# Source document
= Beginning of Section =
Closed pubpub-zz closed 1 year ago
I've removed the whitespace:this deals with line return
Whitespaces includes newlines. I just edited the description of the tag to make that explicit.
To me those space / newline issues look related as I think we touch similar parts of the code and the types of issues the users have is similar. Am I wrong with that?
the issue is coming from cm being modified at the "same time" as Tm:
q
1 0 0 1 2.125 0 cm
0 g
BT
/F3 8 Tf
1 0 0 -1 0 8.969 Tm
[ (Company:) ] TJ
ET
Q
q
1 0 0 1 83.125 0 cm
0 g
BT
/F1 8 Tf
1 0 0 -1 0 8.969 Tm
[ (AMERICAN EAGLE OUTFITTERS) ] TJ
ET
Q
q
1 0 0 1 2.125 13.85 cm
0 g
BT
/F3 8 Tf
1 0 0 -1 0 8.969 Tm
[ (Division / Dept:) ] TJ
ET
Q
q
1 0 0 1 83.125 13.85 cm
0 g
BT
/F1 8 Tf
1 0 0 -1 0 8.969 Tm
[ (50 / 170) ] TJ
ET
Q
in order to get the actual text position we need to compare tm.cm to tm_Prev.cm_prev (cm_prev is currently not saved)the big point is about the change merged from #2060 : we are passing tm_prev,but cm_matrix which is not consistent.
@yonglee7015, the PR is now OK if you want to testit
Yes,how can I test it?
https://github.com/py-pdf/pypdf/pull/2142 is the PR
git clone https://github.com/pubpub-zz/PyPDF2.git pypdf-pubpub
cd pypdf-pubpub
git checkout iss2138
pip install -e .
I think I should document this somewhere :thinking:
@MartinThoma does this trick works ?
pip install git+https://github.com/pubpub-zz/PyPDF2.git@iss2138
Yes! I completely forgot about that!
By the way: Could you please rename it from PyPDF2 to pypdf? It might be confusing to others if they see PyPDF2.
oups. used to not know how to do it
@yonglee7015
the instructions shoud be now be:
pip install git+https://github.com/pubpub-zz/pypdf.git@iss2138
Thanks 😊I will test it
HI @pubpub-zz Yes, it works. Thanks for your help.
Can you also test this pdf file? the page 3. You will find the order of extracted text is not correct.
1,the first line of text in pdf goes to the last line in the output text.
2, the order of text in table is not correct
Can you fixed this?
I try another library tika-python, their text in table order is correct. but the first line also goes to the last line in the output text as yours.
= End of Section =
List, in order, the four strings that stand in parentheses on the lines ending in "TJ" in the thread on PDF text extraction.

# Recorded data
= Beginning of Section =
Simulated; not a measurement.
{"formula": "Mn5Si2O10", "space_group": "P2_1/c", "property": "relaxed structure and formation energy", "method": {"name": "r²SCAN+U (U = 1.7 eV on Mn)", "program": "dft", "known_error": "On oxides and halides with a U in our tests, it missed measured formation enthalpies by 0.03 eV per atom and volumes by 1% on average. Its competing phases and elements may have used any of our builds. Put on one zero, their energies agreed within 0.13 meV per atom in nine of ten, but about one magnetic run in fifty ended in another state."}, "notes": ["A learned potential took the relaxation's first steps, and DFT finished it. No distortion of lower symmetry was looked for, except any that an order of spins or orbitals brings, so the crystal may be unstable against one.", "The hull is built from a list of measured and predicted phases of these elements, in the same method. Most of those were relaxed by a learned potential and then loosely by DFT, which in a few left the potential's cell as it was.", "The energies of the metals with a U, and of O₂, F₂ and Cl₂, each have a shift that is fitted to measured formation enthalpies.", "A label such as Mn1 counts that element's sites, in the structure's order.", "The formation energy is relative to Mn's fitted energy, diamond Si and O₂'s fitted energy.", "Our list of phases has no other structure of this formula, so none was compared.", "In our tests on oxides, the gap in r²SCAN with a U missed measured ones by 0.5 eV on average, and was about as often too wide as too narrow.", "r²SCAN+U can choose the wrong magnetic order, or give one to a crystal that really has none."], "caution": "Some of these results are doubtful; see the notes after them.", "structure": {"cell": {"a": 7.916, "b": 4.814, "c": 10.533, "beta": 107.04}, "sites": [["Mn", "2a", 0, 0, 0], ["Mn", "4e", 0.208, 0.0287, 0.3317], ["Mn", "4e", 0.4266, 0.0175, 0.104], ["Si", "4e", 0.2114, 0.5784, 0.141], ["O", "4e", 0.0421, 0.7112, 0.1779], ["O", "4e", 0.1967, 0.7077, 0.9946], ["O", "4e", 0.2253, 0.2402, 0.1423], ["O", "4e", 0.3842, 0.7391, 0.2401], ["O", "4e", 0.4032, 0.1973, 0.9415]], "relaxed_in": "r²SCAN+U (U = 1.7 eV on Mn)", "before_relaxation": {"source": "a calculated one from the Materials Project", "space_group": "P2_1/c", "cell": {"a": 8.028, "b": 4.874, "c": 10.69, "beta": 107.37}, "sites": [["Mn", "2a", 0, 0, 0], ["Mn", "4e", 0.2138, 0.0259, 0.3357], ["Mn", "4e", 0.4224, 0.0118, 0.1051], ["Si", "4e", 0.2073, 0.5769, 0.1434], ["O", "4e", 0.0367, 0.7107, 0.1757], ["O", "4e", 0.1988, 0.7067, 0.9987], ["O", "4e", 0.2215, 0.2381, 0.1454], ["O", "4e", 0.3796, 0.7368, 0.2444], ["O", "4e", 0.4038, 0.2022, 0.9438]]}}, "values": {"formation_energy_eV_per_atom": -2.414, "energy_above_hull_meV_per_atom": 32, "band_gap_eV": 1.61, "gap_is_direct": true, "least_direct_gap_eV": 1.61, "density_g_per_cm3": 4.25, "volume_Å3_per_atom": 11.29, "magnetic_order": "antiferromagnetic", "kind_of_order_is_decided_in_this_method": true, "net_moment_μB_per_formula_unit": 0.0, "dimensions_of_bonding": 3, "is_polar": false, "nearest_neighbours_Å": {"Si–O": 1.63, "Mn–O": 1.87}, "neighbours": {"Mn1 and Mn2": "6 O at 2.08 to 2.37 Å [MnO₆ octahedron, uneven bonds, angles 67 to 108°]", "Mn3": "6 O at 1.87 to 2.37 Å [MnO₆ octahedron, uneven bonds, angles 71 to 109°]", "Si": "4 O (2 at 1.63, 1 at 1.64 and 1 at 1.65 Å) [SiO₄ tetrahedron, angles 104 to 117°]", "O1, O3 and O4": "1 Si at 1.63 to 1.65 Å and 3 Mn at 2.06 to 2.37 Å", "O2": "1 Si at 1.64 Å and 3 Mn (1 at 2.08, 1 at 2.11 and 1 at 2.37 Å)", "O5": "3 Mn (1 at 1.87, 1 at 1.88 and 1 at 2.10 Å)"}, "shortest_distances_of_other_pairs_Å": {"Mn–Si": 2.77, "Mn–Mn": 2.77, "Si–Si": 3.84}, "lowest_mixture_of_other_formulas": [{"formula": "Mn2SiO4", "space_group": "Pnma", "share_of_atoms": 0.412, "formation_energy_eV_per_atom": -2.529, "structure_is_from": "the Materials Project"}, {"formula": "Mn7SiO12", "space_group": "I4_1/acd", "share_of_atoms": 0.392, "formation_energy_eV_per_atom": -2.225}, {"formula": "MnSiO3", "space_group": "P-1", "share_of_atoms": 0.196, "formation_energy_eV_per_atom": -2.711, "structure_is_from": "the Materials Project"}], "energy_above_that_mixture_meV_per_atom": 32}, "notes_on_the_results": {"notes": ["Through its 6 O, Mn1 shares edges with 4 Mn and 2 Si, and corners with 4 Mn (Mn–O–Mn 108 to 127°) and 2 Si. Through its 6 O, Mn2 shares edges with 2 Mn and 1 Si, and corners with 8 Mn (Mn–O–Mn 108 to 132°) and 3 Si. Through its 6 O, Mn3 shares edges with 3 Mn and 1 Si, and corners with 6 Mn (Mn–O–Mn 110 to 132°) and 2 Si. Through its 4 O, Si shares edges with 3 Mn, and corners with 6 Mn.", "The relaxed crystal is itself among the listed phases, one from the Materials Project, and the Materials Project or the COD lists a sample in its space group.", "In its magnetic order, a distortion shifts atoms by up to 0.01 Å, which is averaged out in the structure that is given.", "Occupations of the d shells' natural orbitals, out of 1 for each spin, with U = 1.7 eV on Mn: Mn1, majority 1.00 × 3, 0.99 × 2 and minority 0.10, 0.08, 0.03, 0.02 × 2; Mn2, majority 1.00 × 3, 0.99, 0.97 and minority 0.09, 0.08, 0.03 × 2, 0.02; Mn3, majority 1.00 × 2, 0.99, 0.98, 0.47 and minority 0.24, 0.13, 0.09, 0.08, 0.07.", "The electrons with a U may settle in several states, and this is the lowest that a search found in this cell.", "The band gap is direct, at the zone-boundary point k = (0.5, 0.5, 0). Here k is in the reciprocal axes of the conventional cell."]}, "run_times": {"relaxation_and_ground_state": ["The learned potential PET-OMat, first guess at the structure, which DFT may not use (34 atoms): 17 s on 4 vCPUs (Intel Xeon).", "r²SCAN+U single point, 95 runs (spin-polarised): from 7 s (34 atoms, 24 k-points, light settings) to 75 s (34 atoms, 96 k-points) on 16 vCPUs, summing to 30 min.", "r²SCAN+U search for the lowest filling of the orbitals, 2 runs (34 atoms, 9 k-points, spin-polarised, light settings): 50 s to 1.9 min each on 4 vCPUs (AMD EPYC).", "r²SCAN+U relaxation, 7 runs (spin-polarised): from 38 s (34 atoms, 24 k-points, 6 steps) to 57 s (68 atoms, 18 k-points, 7 steps) on 16 vCPUs (AMD EPYC), summing to 5.0 min.", "r²SCAN+U single point with band energies, 3 runs (34 atoms, 96 k-points, spin-polarised): from 77 s (bands at 15 k-points) to 2.6 min (bands at 106 k-points) on 16 vCPUs (AMD EPYC), summing to 5.4 min.", "Together these used 11 vCPU-hours."]}}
= End of Section =
# Solved problem
- Company:
- AMERICAN EAGLE OUTFITTERS
- Division / Dept:
- 50 / 170